My first experience of this was with My Gran. She was a difficult lady. Widowed before my parents met and with only one child, she was never going to like my Mum, no matter how much she did... When I was about twelve, I very innocently caused a family row. My Mum, Gran, Sister and I had all been out and about. Things hadn't happened quite as my Gran would have liked and she went home stewing. By the time we next saw her she had convinced herself that things had happened slightly differently. She proceeded to complain to my Dad about what happened. I spoke up and contradicted her view of events.
It occurs to me in recounting this that she may have known she wasn't telling the truth. Who knows.... It always appeared that she brooded on things. With each telling she appeared in a slightly better light until she had the story just right, and of course, that was how it had been....

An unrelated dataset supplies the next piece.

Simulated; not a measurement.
{"title": "Selective deposition: binding and first reactions of aniline on amorphous Si₃N₄ with 4.3 F and 4.3 NH per nm²", "notation": "A star marks what is bound to the surface.", "series": [{"series": "Selective deposition: aniline on each surface", "what_changes": "the surface"}, {"series": "Selective deposition: each inhibitor on amorphous Si₃N₄ with 4.3 F and 4.3 NH per nm²", "what_changes": "the inhibitor"}], "method": {"slab": "The slab was cut from a glass that learned NEP potentials quenched from the melt, and that r²SCAN+rVV10 relaxed to zero stress. Its lower part is held, and the cut bonds there are capped with H. The learned PET-MAD-S 1.6 annealed both the glass and the slab's top, and r²SCAN+rVV10 then chose among several forms. For this record DFT relaxed all but the 39 held atoms of the slab's 95 (Si₃₁N₄₁H₁₈F₅), in a periodic cell of 10.73 by 10.87 Å at 87° (1.16 nm²) that is 30 Å high.", "dft": "Plane-wave PAW DFT, with a cutoff of 570 eV (around which the plane waves fade out), the Γ point alone, Gaussian smearing of 0.01 eV and a dipole correction. Each gas is one molecule in a box, at the same cutoff. Structures were converged on r²SCAN+rVV10's own forces, to 0.03 eV/Å unless a doubt says otherwise, by our optimiser, in which a learned potential only chooses the next point. Each energy is then a single point with a search for lower electronic states, magnetic ones included. The values in HSE06-D3(BJ), optB88-vdW, rev-vdW-DF2 and ωB97M-V are such single points on r²SCAN+rVV10's structures, and not those methods' own minima or saddles.", "search_for_poses": "Poses of the whole molecule were proposed by the learned potential PET-MAD-S 1.6.0 and another learned potential, from 240 starts and by brief heating. DFT relaxed 6 of the lowest. The bound state is the lowest that stayed whole, of those and of the reactions' own starts, and a lower one may exist.", "search_for_reactions": "The sorts of reaction were chosen by rule, from the molecule's groups and the face's sites. Each was searched with the potential PET-MAD (PET-MAD-S 1.6, learned from r²SCAN without spin), with D3(BJ) added, from many docked starts at a few sites of each kind and from the lowest poses, by climbing from half-made bonds and by driving them. A second search with a learned potential proposed further paths. DFT followed the likeliest paths of the likeliest sorts, going by their tops and by how firmly their products are held. A product is its own path's, and a lower one may lie at another site. A saddle has a negative curvature in DFT, and was followed down on both sides. No barrier was searched for between the gas, the bound state and a path's own start. A lower path, or another reaction altogether, may exist.", "warnings": "The optimiser's points go through the program's interface for dynamics, which can warn of a trajectory's energy whenever the search jumps to an unrelated structure. A real change of electronic state at a given structure shows against its single point, and is then listed as a doubt.", "states": "All of these are r²SCAN+rVV10's, unless a key names another method. An atom's number is its place in the cell, and a bonded neighbour is any atom within about 1.3 times the sum of the covalent radii, which at a saddle can be a mere contact. Energies count from the surface before the step, with any arriving gas far away. An imaginary wavenumber is from DFT's curvature along a direction that the optimiser's model gave, so its size is a lower limit. A slab's gap and edges are those of the whole thin slab at its k-points, surface states and underside included, so they aren't the material's own. Where a molecule has no bound empty level, its LUMO is a state of its box. The dipole is the whole cell's, and is positive where its positive end is on top. Lists of vibrations hold the other atoms still, and so can give a smaller imaginary one. Positions are those of the molecule and the atoms that hold it, with the vacuum along +z."}, "known_errors": ["This method's transition states missed our check against measurements: r²SCAN+rVV10 put 18 of 19, mostly of small molecules on silicon and metals, lower against the gas than experiments do, and was off by 0.38 eV on average (76% of their mean size, or 3.7 decades in a rate at 250 °C), and rev-vdW-DF2 by 0.30 eV (59%). A second check judged r²SCAN+rVV10's mean errors by pass marks that we fixed beforehand. Its measurements are mostly of small molecules, and its desorptions mostly of weakly bound ones, near 200 K. The 55 free-energy barriers to desorption from metals were 22% off, mostly too high, which passes, but is no better than guessing one value for all (rev-vdW-DF2 was 30% off, mostly too low, and misses). Without Au and Ag r²SCAN+rVV10's error is 32%, which would miss. The 31 on bare oxides and graphite were 18% off, which passes (rev-vdW-DF2 was 29% off, and misses). The 20 prefactors of desorption were 1.5 decades off, mostly too high, which only just passes, but is no better than guessing one value for all. The 16 free-energy barriers to a first reaction on metals were 26% off, mostly too low, which misses (rev-vdW-DF2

We all do this to some extent. The memory of pain vanishes, to become a memory of a memory of a memory. I think this is the minds way of protecting us. I think the same happens with things we do wrong. Imagine if we had to remember in 20:20 clarity every single wrong we had done. Imagine the weight of all that guilt. It would cripple us as people.
Thing is, I slowly rewrite the good stuff too. I just forget it. I have an awful memory. What did I do when i was 14? Where did I go at 17? How did I feel after my first kiss? Which one exactly WAS my first kiss? I am not sure everyone has quite as bad a memory as I do, but I think the principle is the same...
Shame, pain, fear, love all gone. A memory of a memory of a memory. A memory of the story I once told myself about how it happened.
Do we really want to live with the painful truth, every second?
Sometimes things happen that pierce our minds and we can't forget. A memory so strong, A pain so deep, a love so profound... Even they fade one day if we let them (or if we have a truly appalling memory). I have a piercing moment of memory from my childhood. Walking through wet grass in Autumn with flurries of Daddy Long Legs leaping out of the grass. It was a moment when I realised I was happy. When I just felt happiness and was present and there... No context, just that image.
Families write history too. Why did Grandma fall out with her sister? The polite fiction. What you tell the children. What is misunderstood by future generations. What is left out.